Ifception


You know that smell.

We all do.

It’s a smell of a new.

New car. New furniture. New project.

It’s an excitement to work on a brand new project.

Everything goes smoothly. You are finishing one feature after another very quickly. But, after a while, this started to change. The features take longer to finish and the first bugs occur in your code.

What’s going on?

The reason for this could be that the code is becoming messier the longer you are working on it.

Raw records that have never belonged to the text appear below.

Simulation summary

formula & space group & system & functional & remark & result & measured \\
\hline
YAlO3 & R-3c & - & DFT (r2SCAN) & - & computed minimum direct band gap 5.720 eV & - \\
ZnCuSTe & #160 & Sb dopant on a Zn site (Sb$_{Zn}$), x_Sb = 14.3% & DFT (r2SCAN) & - & DOS within ~0.4 eV of E$_{F}$ 0.392 states/eV per atom & - \\
Sn$_{3}$Si$_{5}$C$_{4}$Ge$_{4}$ & #156 & neutral Ge vacancy (V$_{Ge}$) (site 4 of 4), 48-atom simulation cell & DFT (r2SCAN) & - & mean radial displacement of the defect's first coordination shell (positive outward) -0.332 Å; largest host-atom relaxation distance 0.362 Å & - \\
In$_{2}$FeS$_{4}$ & #141 & Au dopant on a Fe site (Au$_{Fe}$), 1 out of 4 & rSCAN & doubtful: it includes the strain energy of another functional's geometry & energy of substitution 0.89 eV & - \\
In$_{2}$CdPdLi$_{4}$ & #160 & neutral Cd vacancy (V$_{Cd}$), 32-atom simulation cell & AM05 & - & DOS within ~0.4 eV of E$_{F}$ 0.332 states/eV per atom & - \\
CdZn4Se3Te2 & R3m & (11-20) surface, 6.2 Å film & DFT (PBEsol) & - & computed minimum direct band gap 1.759 eV & - \\
ordered In0.5Ga0.25Al0.25As & Cm & (010) face, slab thickness = 10.4 Å & DFT (PBE) & - & computed minimum direct band gap 0.982 eV & - \\
Ge$_{2}$Sb$_{4}$SeTe$_{7}$ & #8 & - & DFT (LDA) & - & formation energy from the elements -0.10 eV per atom & - \\
Li2TaNbO6 & R3 & Ni substituting for Li (site 1 of 2), 1 in 8 & DFT (PBE) & - & total magnetization of the cell 1 μ_B; largest single-site spin moment (m$_{max}$) 1.127 μ_B & - \\
GeBiSbTe4 & R3m & neutral tellurium antisite on the germanium site, supercell size: 28 atoms & rVV10 & - & mean radial displacement of the defect's first coordination shell (positive outward) 0.334 Å; largest host-atom relaxation distance 0.377 Å & - \\
InAgAu$_{3}$(11$\bar{2}$0) surface & #156 & 9.2 Å slab & DFT (LDA) & doubtful: it includes the strain energy of another functional's geometry & surface energy per unit area 1.07 J m-2 & - \\
4H-SnSe2 & P63mc & sheet, 2 layers & RPBE+D3 & - & ionization potential 5.93 eV & - \\
SnHgSe2 & Cm & sheet, 4 layers & PBE+D3(BJ) & - & ionization potential 5.41 eV & - \\
β-Lu$_{2}$Si$_{2}$O$_{7}$ & - & - & DFT (PBE) & - & average volume per atom 12.7 Å3/atom & volume = 12.51 Å³/atom (293 K, diffraction) \\
VCo2Sn & Fm-3m & - & MACE-MPA-0 (machine-learned potential) & - & average volume per atom 13.4 Å3/atom & volume = 13.37 Å³/atom (diffraction) \\
trigonal SrGe$_{2}$(11$\bar{2}$0) surface & - & 4.1 Å slab & DFT (PBEsol) & - & WF 3.69 eV & - \\
parascandolaite (MgKF$_{3}$) & - & neutral F vacancy (V$_{F}$), 40-atom simulation cell & DFT (PBEsol) & - & mean radial displacement of the defect's first coordination shell (positive outward) 0.008 Å; largest host-atom relaxation distance 0.037 Å & - \\
Ti2PtNiSi2 & Pmn21 & Pd substituting for Pt, 1 in 4 & PET-MAD-S 1.6 (machine-learned potential) & - & energy of substitution 0.67 eV & - \\
NiCoSi$_{2}$(001) surface & #4 & 8.8 Å slab & DFT (PBEsol) & - & average distance from each atom to its closest neighbor 2.290 Å; distance between the top and bottom atomic planes of the slab 7.361 Å; shortest interatomic distance 2.264 Å & - \\
ordered Mg$_{0.25}$Zn$_{0.75}$O & #156 & N dopant on an O site (N$_{O}$) (site 4 of 4), 1 out of 16 & DFT (r2SCAN) & - & total magnetization of the cell 1 μ_B; largest single-site spin moment (m$_{max}$) 0.422 μ_B & - \\
GeSSe & #156 & neutral S vacancy (V$_{S}$) (site 2 of 2), 24-atom simulation cell & PBE+D3(BJ) & - & DOS within ~0.4 eV of E$_{F}$ 0.223 states/eV per atom & - \\
rhombohedral BiFeO3 & R3c & Co substituting for Fe, 1 in 6 & vdW-DF-cx & - & total magnetization of the cell 1 μ_B; largest single-site spin moment (m$_{max}$) 3.722 μ_B & - \\
ZrCo$_{2}$Si$_{2}$(100) surface & #139 & 3.7 Å slab & vdW-DF-cx & - & computed electronic band gap 0.00 eV & - \\
B2NP & R3m & (11-20) surface, 7.2 Å film & DFT (PBEsol) & - & surface energy per unit area 0.72 J m-2 & - \\
diamond (C) & - & - & DFT (PBE) & - & average volume per atom 5.7 Å3/atom & volume = 5.67 Å³/atom (293 K, diffraction) \\
Hf3Zr2N5 & Immm & neutral N vacancy (site 2 of 3), 30-atom cell & rSCAN & - & DOS within ~0.4 eV of E$_{F}$ 0.294 states/eV per atom & - \\
WGeSi(010) surface & #63 & 4.0 Å slab & DFT (PBE) & - & average distance from each atom to its closest neighbor 2.516 Å; distance between the top and bottom atomic planes of the slab 3.401 Å; shortest interatomic distance 2.439 Å & - \\
Ni$_{3}$Co$_{6}$V$_{2}$Ta & #166 & - & SevenNet-0 (machine-learned potential) & - & arithmetic mean of the Voigt and Reuss shear moduli 61.88 GPa; Hill-averaged Young's modulus 169.9 GPa; single-crystal elastic constant C11 317.9 GPa; single-crystal elastic constant C12 206.8 GPa; single-crystal elastic constant C13 147.3 GPa; single-crystal elastic constant C33 359.7 GPa & - \\
Ti$_{3}$AgCuTeP$_{6}$O$_{24}$ & #146 & - & DFT (r2SCAN) & - & formation energy from the elements -2.33 eV per atom & - \\
ordered Zr$_{0.5}$Ti$_{0.5}$Si$_{2}$(010) surface & #38 & 3.6 Å slab & DFT (PBEsol) & - & DOS within ~0.2 eV of E$_{F}$ 0.945 states/eV per atom & - \\
CuPt-ordered In$_{0.5}$Ga$_{0.5}$As & - & Cd dopant on a Ga site (Cd$_{Ga}$), 1 out of 7 & MACE-MPA-0 (machine-learned potential) & - & energy of substitution 0.16 eV & - \\
Nb$_{2}$TaC$_{3}$(10$\bar{1}$0) surface & #164 & 8.2 Å slab & DFT (PBEsol) & - & surface energy per unit area 3.49 J m-2 & - \\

You will know this is true if some of the following are true:

  • Methods are too long and have too many parameters
  • There is duplicated code all over the place
  • Names of your fields, methods, and properties do not represent what they do
  • You have classes that do too many things. How to recognize them? Check the number of lines in the code. Or, if a class has “Helper”, “Manager” or “Utils” in its name, then there is a high chance that the class has too many responsibilities.
  • There is a lot of nested if logic. If inside an if, inside an if statement.

I call this Ifception.

But, there is more.

The clients require the changes all the time, so having to go to the codebase and change something can be a huge pain.

Does it have to be like that?

No, and let me explain. If you do all of this:

  • Names of your fields, methods, and properties clearly express what they mean
  • Methods are short and have few parameters
  • Duplicated code is extracted into separate methods
  • The classes have few responsibilities
  • There are no nested if statements

Then it will be easier to have a clean, maintainable code.

A code that will smell as fresh much longer. A code that will be easier to change. A code that will have fewer bugs.